You wonder now about the real impact all that had on A-Rod. You wonder how his own agent botching a deal with the team of his dreams ate away at him. You wonder how deeply costing himself his best friend in baseball haunted him. You wonder what that cost him in a time when Jeter could have given Rodriguez critical moral support and steerage, when — slapped hard across the face with the reality of his off-the-chart deal, and the expectations attached to it, actual or suggestive — Rodriguez instead drove himself toward the netherworld of actual or alleged performance-enhancing substances, out of a quiet desperation to live up to his deal that equaled not trusting the talent that put him in position for the deal in the first place.
It wasn't even close to his fault the Rangers finished dead last in the American League West while A-Rod manned shortstop. He wasn't the one who thought the Rangers could solve their chronic pitching troubles of the time by spending the equivalent of a well-developed/well-built pitching staff on ... a shortstop. It wasn't his responsibility to address those troubles. But you wonder if anyone bothered telling him it wasn't even close to his fault. Even if you acknowledge the Rangers bid against themselves to give one shortstop the money that would have built a long-term competitive pitching staff, you can't lay that kind of responsibility upon his head.
By the end of the 2003 postseason, of course, Rodriguez would be on his way to Yankee pinstripes after an aborted trade to the Red Sox. On his way to a locker room over which his erstwhile best friend presided. On his way to an up and down relationship with Jeter to come but nothing remotely resembling their former tightness, even after A-Rod agreed to take third base to leave his old friend where he was.
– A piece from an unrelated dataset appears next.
Simulation summary

According to PBEsol on HSE06 geometries, the V_O–V_O complex in o-HfO2 (space group Pca21) (charge -1, spin 1/2, on the O site with 4 Hf at a mean 2.18 Å and the O site with 4 Hf at a mean 2.18 Å, about C1 symmetry, nucleus: Hf with 6 O at 2.04 to 2.23 Å, 3.84 Å from the atom with the most spin) (remark: this charge is never the stable one; the electron may be partly the host's own) has a net spin on the atom (in its Voronoi cell) of 0.091 electrons.
According to PBEsol on HSE06 geometries, interstitial C in 4H-SiC (space group P63mc) (4H polytype, charge +1, spin 1/2, about C1 symmetry, nucleus: Si with 4 C at 1.82 to 1.87 Å, 1.82 Å from the atom with the most spin) has a net spin on the atom (in its Voronoi cell) of 0.028 electrons.
At the r2SCAN on HSE06 geometries level, the N_O–Cu_i complex in quartz (SiO2) (space group P3221) (charge +2, spin 1, about C1 symmetry, nucleus: Cu with 1 N at 1.85 Å and 2 O at 1.91 to 2.21 Å, part of the defect, 1.85 Å from the atom with the most spin) shows a net spin on the atom (in its Voronoi cell) of 0.688 electrons.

On his way to firing Boras, three years after the embarrassment of the 2007 contract opt-out (during the World Series, which featured Red Sox fans chanting "Don't sign A-Rod," as if the triumphant Olde Towne Team was that crazy), after which he reportedly negotiated his own new Yankee deal.
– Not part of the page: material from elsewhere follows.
First-principles data

With HSE06+SOC, we obtain for conduction electrons in Ba₂P₂TeO₉ [P1̄] a thermoelectric power at 300 K and a carrier density of 1e+18 cm⁻³ of -604 μV K⁻¹, a thermoelectric power at 300 K and a carrier density of 1e+19 cm⁻³ of -406 μV K⁻¹, a thermoelectric power at 300 K and a carrier density of 1e+20 cm⁻³ of -209 μV K⁻¹ and a thermoelectric power at 300 K and a carrier density of 1e+21 cm⁻³ of -42 μV K⁻¹. Calculations on Li₈PtO₆ [R3̄] with DFT-r2SCAN yield a nearest-neighbour bond length d(Li–O) of 1.87 angstrom and a nearest-neighbour bond length d(Pt–O) of 2.06 angstrom. Calculations on Mg₄ZrN₄ [P1̄] (at 600 K) with DFT-r2SCAN yield an upper cut-off frequency enclosing 50% of the integrated spectral thermal conductivity κ(ω) for 100 nm grains of 82 cm^-1 and an upper cut-off frequency enclosing 90% of the integrated spectral thermal conductivity κ(ω) for 100 nm grains of 287 cm^-1. Calculations on Nb3N2 [R-3c] with DFT-r2SCAN yield an a-axis resistivity at 300 K of 49 uOhm cm and a ρ_c(300 K) of 43 uOhm cm.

Three years after that embarrassment, and ten years too late to make Rodriguez what he probably should have been in the first place. A Met. Without blowing his most valued friendship and, perhaps, his most valuable moral compass. Without standing as he does now and too often has since becoming a Yankee. Almost alone, in the place where insecurity married to hubris equals abject disaster, for himself, his legacy (what's left of it), and for the game he professes to love.
It's a place into which the Yankees at least and baseball at most no longer wish to be drawn. They've already spent enough time under the A-Rod big top. Don't be shocked too terribly if the Yankees find a way to cut him, even if it means principal owner Hal Steinbrenner eating $67 million before letting him back anywhere near the Yankees. But it'll be easier for the Empire Emeritus to keep their own circus from being overtaken by the clown quarters than for baseball itself to clean up after A-Rod's mess.